Exactly my thoughts.

> > With respect to floating points, though, things get a little hairy.
>
> This should be a separate task. Bignums alone are quite a large-enough project.
> I'm not even sure we should do rationals.

Right.

Reply | Threaded
Open this post in threaded view
|

Re: Using the GNU GMP Library for Bignums in Emacs

Siraphob (Ben) Phipathananunth
In reply to this post by Paul Eggert
Paul Eggert wrote:
 > Surely we should just add bignum support to existing functions +, -,
 > etc. Wouldn't that suffice for 'calc'? If not, why not? (Of course
 > 'calc' would need to be changed to exploit the bignums properly, no
 > matter how we add bignums.)

Of course we could to do that. Hopefully there isn't existing
Emacs Lisp code that relies on unsafe arithmetic /anywhere/. If the
functions + - * / operate on bignums (instead of dedicated bignum
functions), would that mean we drop 32/64 bit integers entirely?

Eli Zaretskii wrote:
 > The design should IMO be discussed up front, because we want not only
 > to be able to use bignums and arbitrary-precision floating-point
 > numbers in C, but also in Lisp.

I thought that Eli was talking about how we should interface bignums
to Emacs Lisp; the + - * / operators are defined in C source
code. Bignums would decrease performance in areas where the usual
32/64 bit integers are sufficient, and lead to higher memory usage. It
would make much more sense to have separate math functions for 32/64
bit numbers and for bignums. In doing so, it should be obvious to the
Emacs Lisp programmer when to use what.

Paul Eggert wrote:
 > This should be a separate task. Bignums alone are quite a large-enough
 > project. I'm not even sure we should do rationals.

Rationals would be a part of Emacs Calc, once we have bignums it
should be trivial to reimplement rationals.

Reply | Threaded
Open this post in threaded view
|

Re: Using the GNU GMP Library for Bignums in Emacs

Eli Zaretskii
> Cc: [hidden email]
> From: "Siraphob (Ben) Phipathananunth" <[hidden email]>
> Date: Sat, 21 Apr 2018 22:40:05 +0700
>
> I thought that Eli was talking about how we should interface bignums
> to Emacs Lisp; the + - * / operators are defined in C source
> code.

I never thought we could consider not using + - * etc. with bignums,
so I didn't even raise that issue.

> Bignums would decrease performance in areas where the usual
> 32/64 bit integers are sufficient, and lead to higher memory usage. It
> would make much more sense to have separate math functions for 32/64
> bit numbers and for bignums. In doing so, it should be obvious to the
> Emacs Lisp programmer when to use what.

When the arguments are bignums, these operators should automatically
invoke the relevant GMP functions.  That is how we behave elsewhere in
Emacs; Emacs Lisp does support polymorphism on the level of primitive
functions.  E.g., that's how these operators support both Lisp
integers and Lisp floats (and markers, for that matter).

Reply | Threaded
Open this post in threaded view
|

Re: Using the GNU GMP Library for Bignums in Emacs

Paul Eggert
In reply to this post by Siraphob (Ben) Phipathananunth
Siraphob (Ben) Phipathananunth wrote:

> Hopefully there isn't existing
> Emacs Lisp code that relies on unsafe arithmetic /anywhere/.

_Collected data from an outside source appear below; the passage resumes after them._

# Approximate values from a learned model for possibly hypothetical materials

Calculations on cubic scandium antimonide (100)/zircon-type hafnium silicate (100) with ML-r2SCAN+rVV10 (remark: this method failed a lab check) yield an ideal work of separation (W_sep) of 0.89 J/m2. Calculations on β-Al1.5In0.5O3/β-Al0.5In0.25Ga1.25O3 on β-Al0.75In0.5Ga0.75O3(001) with an ML model of a dielectric-dependent hybrid+SOC (remark: this method failed a lab check) yield a conduction band offset ΔEc (positive if lower in the first layer) of -0.60 eV. Calculations on YIn3 on SiGe(110) with ML-DFT-r2SCAN yield an areal energy density of the interface of 0.58 J/m2. Calculations on Si substituting for Al in ordered Ga0.5Al0.5Sb (R3m, #160) with ML-DD-RSH-CAM (remark: further charges may be stable) yield a (+/0) defect level above the top of the valence band of 1.15 eV.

Surrogate-model predictions for real and hypothetical materials:

We ran ML-r²SCAN+U on the bismuth cobalt chromium oxide Bi₃CoCr₂O₁₂ (space group C2/c) and found that its electron effective mass is 5.1 mₑ. We ran ML-r²SCAN on amorphous SiO₂ with a largely disordered La₃Pt metal gate (remark: a learned potential made the glass; this method failed a lab check) and found that its effective work function of the metal on the dielectric is 3.03 eV.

Estimates, from a fitted model

For each compound: ML-estimated bandgap [electron-volts]; ML-estimated incompressibility [GPa]; ML-estimated isotropic shear modulus [gigapascals]; ML-estimated melting temperature [kelvin]
K3Ru0.06In0.94P2, 1.17 22 10.9 1000
Ca4Dy2Mn3SnO11, 2.59 120 58 1800
GdFe2Bi0.75La0.25O6, 2.02 160 68 1600
Li2TiBr6, 2.02 15 8.7 620
AgLaOSe (P4/nmm), 2.34 73 34.5 1700
CuGaSeO (I-42d), 1.66 79 30.7 1300
Rb0.95K0.05PPbO4, 4.35 31 19.2 1100
K2CuF2Br2, 2.20 24 10.8 760
CuZn2Yb2O6, 2.90 140 53 1900
ZnIn2Se3.6Te0.4, 1.78 38 19.1 1300
Ca2Fe0.5Mg0.5OsO6, 1.02 150 69 1700
KCaF3, 10.86 50 28.1 1400
Cu2.06Zn1.02Ge0.5472Sn0.0228Si0.41Se4, 1.56 69 28.3 1200
H1.9F0.1, 12.81 1.7 1.53 42
FeBr2.4N0.6O9, 2.68 31 15.4 550
Ho4S7, 2.29 90 45.3 1900
W0.98Ge0.02Se2 (P63/mmc), 1.56 50 36.9 1700
Y2Ni3Te3S3, 0.39 62 29.4 1400
Y4F6O, 1.40 90 43.5 1700
As2Ni3S8, 1.18 38 24.9 940
Ba3Pr2Sb4S16 (Pbcn), 2.12 33 18.0 1200
CrGeS4, 1.50 31 23.3 1100
AgIn3S5, 1.76 64 20.9 1300
VW0.05Mo0.95O5, 1.53 29 32.0 1200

I'm afraid your hope will be in vain....

And it depends on what we mean by "unsafe". Is it safe to assume that (eq (1+ 0)
1) returns t, for example? The Scheme standard says "no" but we might decide
that 'eq' should "work" for fixnums in Emacs Lisp. That sort of thing.

> If the functions + - * / operate on bignums (instead of dedicated bignum
> functions), would that mean we drop 32/64 bit integers entirely?

No, it'd mean we'd still have fixnums vs bignums internally, and most programs
wouldn't care whether an integer is represented via fixnum or bignum, as it'd be
an issue merely of efficiency. Some programs would probably still care though
(for efficiency reasons), and GNU Calc quite possibly would be one such program.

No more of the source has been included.